Helium, the second most plentiful element in the universe, has been hard to come by, acutely driving up the costs for the Party City chain and its customers. Most helium in the U.S. is a byproduct of drilling for natural gas.

Prices for the inert gas for the last year have been “volatile” for the past decade because of intermittent shortages, said Phil Kornbluth, a Bridgewater, N.J. consultant to the helium industry. Some suppliers have doubled the price in the past year, he said.

Kornbluth expects the scarcity to get much worse.

“The shortage will last all of this year and get really bad in the summer because the world’s largest plant in Wyoming is scheduled to take a five week shut down for maintenance," Kornbluth said. "That will take 23 per cent of the world supply off the market. "

“It won’t be a disaster for party balloons,” he said. “but there are other applications that will be hit hard. The semiconductor industry and optical fiber and aerospace industries like NASA, SpaceX and Blue Origin that need it for use it in their launches.” The gas is also used as a coolant in MRIs.

The 870-store Party City chain, based in Rockaway, N.J., saw an eight percent decline in the sales of its festive mylar balloons, said Party City CEO James M. Harrison. Its sales of helium-filled latex balloons have also taken a hit.

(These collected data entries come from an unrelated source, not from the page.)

Computed values

Within HSEsol, NaMnVF6 [P42nm] is found to have a maximum spin magnetic moment on a single atom of 4.635 μ_B.
Within HSEsol, BaRuO<sub>3</sub> [Cmmm, #65] (on the lattice of SrRuO3) is found to have a maximum spin magnetic moment on a single atom of 1.072 μ_B.
Within PBE+U, Tl2VO3 [Pnma] is found to have a maximum spin magnetic moment on a single atom of 1.050 μ_B.
LiV4Fe3O12 [R-3] was studied in PBE+U, where its maximum spin magnetic moment on a single atom equals 3.700 μ_B.
Ba<sub>2</sub>Fe<sub>2</sub>OS<sub>2</sub>F<sub>2</sub> [I4/mmm, #139] (-1.2% uniaxial strain along [001]) was studied in DFT-PBE, where its maximum spin magnetic moment on a single atom equals 3.496 μ_B.
Within DFT (r2SCAN), pyroxene NaVGe<sub>2</sub>O<sub>6</sub> is found to have a maximum spin magnetic moment on a single atom of 1.850 μ_B.
VP<sub>2</sub>O<sub>7</sub> [P2<sub>1</sub>, #4] was studied in PBE+U, where its maximum spin magnetic moment on a single atom equals 1.023 μ_B.
Within DFT (r2SCAN), Na6Fe2O5 [P42/mnm] is found to have a maximum spin magnetic moment on a single atom of 3.470 μ_B.
Within DFT-PBE, LaYCr2O6 [R3] (+1% uniaxial strain along [0001]) is found to have a maximum spin magnetic moment on a single atom of 2.627 μ_B, a ΔE vs. the undeformed cell of 0.046 meV/atom and an axial stress under uniaxial loading (tensile positive) of -0.312 GPa.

In an earnings call on Thursday, Harrison said Party City had signed a new agreement with a helium producer to increase availability of the inert gas. The contract, which remains under negotiation, will eliminate the shortfall and return the chain to a normal level of latex and metallic balloon sales. In the meantime Party City is "increasing product competency in the area of paper straws as part of our focus on environmental sustainability.”

Harrison said that Party City usually culls about 10 to 15 stores a year to optimize business performance. The stock (NASDAQ: PRTY) was trading at $8.07 late Friday afternoon, near its historical low, about half of its $16.80 high for the year.